After getting TLE for my first couple of tries, I have found a problem case for time limit problem. If you are trying to solve this brute force, you might want to use this data to test your code.
This one took around 1 minute on my P4-2.2GHz with brute force. Making input even longer, up to 30 boxes using same pattern, makes it much more time consuming (no I have not enough patience to time it ).
After a slight optimization, same input pattern with 30 boxes took less than 1sec to solve.
I has solved this problem 103 before . But due to recorrection it got a WA.
My algo is simple ..
I define a order of the boxes and sort them. Then I apply the longest increasing
subsequence algo to get the correct sequence.
The order in which I sort is if Box A can be placed inside Box B the A shud come
before in the order . It is topological sorting but I do it just with a simple sort routine.
and maybe say what the correction was.
also, i first sort dimensions of boxes for each box, since they can be turned on any side, thus i find out if box A fits into box B.
how did u do?
the rest of the algo is ok, same as my AC
Understanding a problem in a natural way will lead to a natural solution
I have a problem with my solution.
Here's what my program does:
1. reads the input and stores it into an array
2. It will put the numbers increasingly in the same array:
if the input is
--- /*start of input*/
1 6
1 8 3 2 10 20
--- /*end of input*/
So:
1 2 3 8 10 20
then it will compare all the boxes and store the data of which box is bigger than which box.
then the "which box is bigger looks like this:
it means, that
1 /*box number 1 is the smallest*/
2 7 /*box number 2 is bigger than box nr. 8*/
3 1 2 7 /*3 is bigger than 1 2 and 7*/
4 7 /* and so on*/
5 1 2 7
6 1 2 4 5 7
7
8 1 2 5 7
the it will call a recursive function which finds the longest possible string.
My source code is about 200 lines(I commented it alot) and I think it is no point to examine it.

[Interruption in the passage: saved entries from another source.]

Learned estimates of DFT results for possibly hypothetical materials

ML-r2SCAN+rVV10 predicts that BaMg2Ga2N4 [P4/m] has a predicted E_gap of 2.20 eV.
ML-DFT-HSE06 predicts that a (10-11) slab of I3O15Rb9Tl6W [R-3] (from the bulk band edges) has an ionisation energy of 4.71 eV.
ML-DFT-r2SCAN predicts that amorphous ZrO2 covered by Sn3Ir, interfacial oxygen 4.5 nm⁻² (remark: a learned potential made the glass) has a work of adhesion W_ad for rigid separation of 2.24 J/m^2.
ML-DFT-r2SCAN gives InRh5Y4 [P4/mmm] a predicted E_gap of 0.00 eV.
ML-DFT-r2SCAN gives a film of ScRh3 on 4H-SiC(0001) an interfacial energy per unit area (γ_int) of 0.52 J/m^2.
ML-r2SCAN+rVV10 predicts that a ZrC(100) contact to ML MoSe2 has a work of adhesion W_adh for rigid separation of 0.56 J/m^2.
an ML model of the study of adsorption in HSE06+D4 (starting from r2SCAN's structures) predicts that the (0001) surface of AlSiAs [P3m1] has an energy of adsorption of CO from the D4-corrected HSE06 hybrid functional of -0.86 eV.
ML-r2SCAN with HSE06 band edges gives iodine on the oxygen site (I_O) in FeGa7O12 [P-1] (in the growth that favours it most) (remark: further charges may be stable) a formation energy (E_F = E_g/2) of 2.34 eV.
ML-DFT-r2SCAN gives amorphous HfO2 covered by MoNi (remark: a learned potential made the glass) a work of adhesion W_ad for rigid separation of 2.37 J/m^2.
ML-DFT-r2SCAN gives Hf4Ti2Mn3Fe3Si6C3 [Cm] an incompressibility of 166 GPa.
ML-DD-RSH-CAM predicts that N on O's site in Ca2PtSnO6 [P21/c] (remark: further charges may be stable) has a trap level E_t − E_v (0/−) of 2.64 eV.
an ML model of a learned potential predicts that non-crystalline Si0.7Sr0.22Ti0.08O1.6N0.12 has a mass density ρ_m of 2.90 g cm⁻³.
ML-r2SCAN+rVV10 with HSE06 band edges gives the trigonal CdAs2O6(10-10)/orthorhombic RuAs2(010) interface a band offset VBM(CdAs2O6) − VBM(RuAs2) of -2.93 eV.
ML-HSE06 + spin-orbit coupling predicts that the AlN/CdxZn1−xO (x = 0.0625) heterojunction (substrate: GaN(10−10)) (remark: this method failed a lab check) has a band offset CBM(Cd0.0625Zn0.9375O) − CBM(AlN) of -1.58 eV.
ML-DFT-PBEsol gives Ta2Nb5NiN5 [P63/mcm] a rigidity modulus of 154 GPa.
ML-r2SCAN with hybrid band edges gives 4H-SiC with an amorphous Zr0.9Sn0.1O1.22N0.52 overlayer (remark: a learned potential made the glass; this method failed a lab check) a ΔE_c (Zr0.9Sn0.1O1.22N0.52 relative to 4H-SiC) of -0.43 eV.
ML-r2SCAN+rVV10 gives amorphous Pb73Hf17Al10 oxide (remark: a learned potential made the glass) an energy of formation of -1.99 eV/atom.
ML-r2SCAN+rVV10 predicts that non-crystalline Bi2O3-Nb2O5-TiO2 (30.5 mol% TiO2 and 27.1 mol% Nb2O5, balance Bi2O3) (remark: a learned potential made the glass) has an energy of formation of -2.31 eV/atom.
ML-DFT-HSE06 predicts that AuCrO2 [R-3m] has a predicted E_gap of 2.12 eV.
ML-r2SCAN+rVV10 gives Bi3Br2Ge3 [C2/m] a rigidity modulus of 12.1 GPa.
ML-G0W0 with spin-orbit coupling predicts that Bi2Se2Te [C2/m] has a predicted E_gap of 0.70 eV.
ML-DFT-r2SCAN gives AcC2KN4 [I422] a predicted E_gap of 3.78 eV.
ML-DFT-r2SCAN gives BaCuS [P-6m2] an incompressibility of 57 GPa.
ML-DFT-HSE06 predicts that interstitial S in Rb2AgTaS4 [Fddd] (remark: further charges may be stable) has a trap level E_t − E_v (+/0) of 0.14 eV.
# A fitted model's guesses for possibly hypothetical materials

Ca5P5O14 (space group C2/m, #12) / ML-r²SCAN+U / hole mass 3.6 m_e
Au3Sn2Si3P6 (space group I-43m) / ML-r²SCAN / hole mass 0.47 m_e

## AcRuF7 in P21
ML-r2SCAN shifted to the HSE06 gap results
E_onset (direct absorption, α = 10/μm): 4.8 eV

## Na6MgCeO6 in P-31c
ML-r2SCAN shifted to the HSE06 gap results
E_onset (direct absorption, α = 10/μm): 4.6 eV

## C4H10CuP2O4 in C2/m
ML-r2SCAN+rVV10 shifted to the HSE06 gap results
E_onset (direct absorption, α = 10/μm): 5.3 eV

## Ba2GdSbO6 in R-3
ML-r2SCAN shifted to the HSE06 gap results
E_onset (direct absorption, α = 10/μm): 6.4 eV

## KSn2(AsS4)3 in C2/m
ML-r2SCAN shifted to the HSE06 gap results
E_onset (direct absorption, α = 10/μm): 3.2 eV

## Na6SbH3Cl2 in C2/m
ML-r2SCAN+rVV10 shifted to the HSE06 gap results
E_onset (direct absorption, α = 10/μm): 3.2 eV

## Hg2ScNbO6 in P2_1/c
ML-r2SCAN shifted to the HSE06 gap results
E_onset (direct absorption, α = 10/μm): 3.8 eV

## Si15H17N3O3S in P-1
ML-r2SCAN+rVV10 shifted to the HSE06 gap results
E_onset (direct absorption, α = 10/μm): 3.8 eV

## SnTeSe4 in C2/m
ML-r2SCAN+rVV10 shifted to the HSE06 gap results
E_onset (direct absorption, α = 10/μm): 1.6 eV

## Mn3V(PO4)4 in Pm
ML-r2SCAN+U shifted to the HSE06 gap results
E_onset (direct absorption, α = 10/μm): 2.4 eV

## SrGeN2 in C2/c
ML-r2SCAN shifted to the HSE06 gap results
E_onset (direct absorption, α = 10/μm): 4.5 eV

## Ca4TlGaB2Se5S5 in R-3
ML-r2SCAN shifted to the HSE06 gap results
E_onset (direct absorption, α = 10/μm): 2.6 eV

## Cs2AgCl3 in Pnma
ML-r2SCAN+rVV10 shifted to the HSE06 gap results
E_onset (direct absorption, α = 10/μm): 5.7 eV

## Ca2Mn4Tl2Ge4As4O31 in P-1
ML-r2SCAN+U shifted to the HSE06 gap results
E_onset (direct absorption, α = 10/μm): 3.9 eV

## Nd3Si2O6Cl5 in C2/m
ML-r2SCAN shifted to the HSE06 gap results
E_onset (direct absorption, α = 10/μm): 6.8 eV

## Si13H9BrN2I4 in P2_1
ML-r2SCAN+rVV10 shifted to the HSE06 gap results
E_onset (direct absorption, α = 10/μm): 2.9 eV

I want to know, if there is a logical error in my logic or not.
What does that DP abbreviation mean and how does that algorithm work.
Now if I understood the problem correctly, I have to rearrange the measurments of 1 box so that it will fit into a bigger box, which measurements are bigger than the box, whose measurements I changed.
As I can see, you sort the boxes increasingly
1 2 2 4
1 2 3 4
1 2 4 4
And then I should check all the array DATA [1..3]
so that if DATA[2] has a side, which is <= with one of DATA[1] sides, then I will eliminate DATA[2]. I do the same with all boxes which meet the condition.
And In the end, I just output the remaining boxes indexes and the number of those indexes in the front.
True?
One problem with your code is that you don't compile with warnings enabled and/or don't read them. The format strings you used for scanf are wrong. The correct format string for a signed short is %hd, not %d. On a 32-bit platform in gcc, long is the same as int, unsigned long == unsigned int and the correct format string is %u, not %d.
As a side note, there is really no need to use signed shorts instead of ints... there is plenty of memory available, ints enable you to store larger numbers and they are even a bit faster.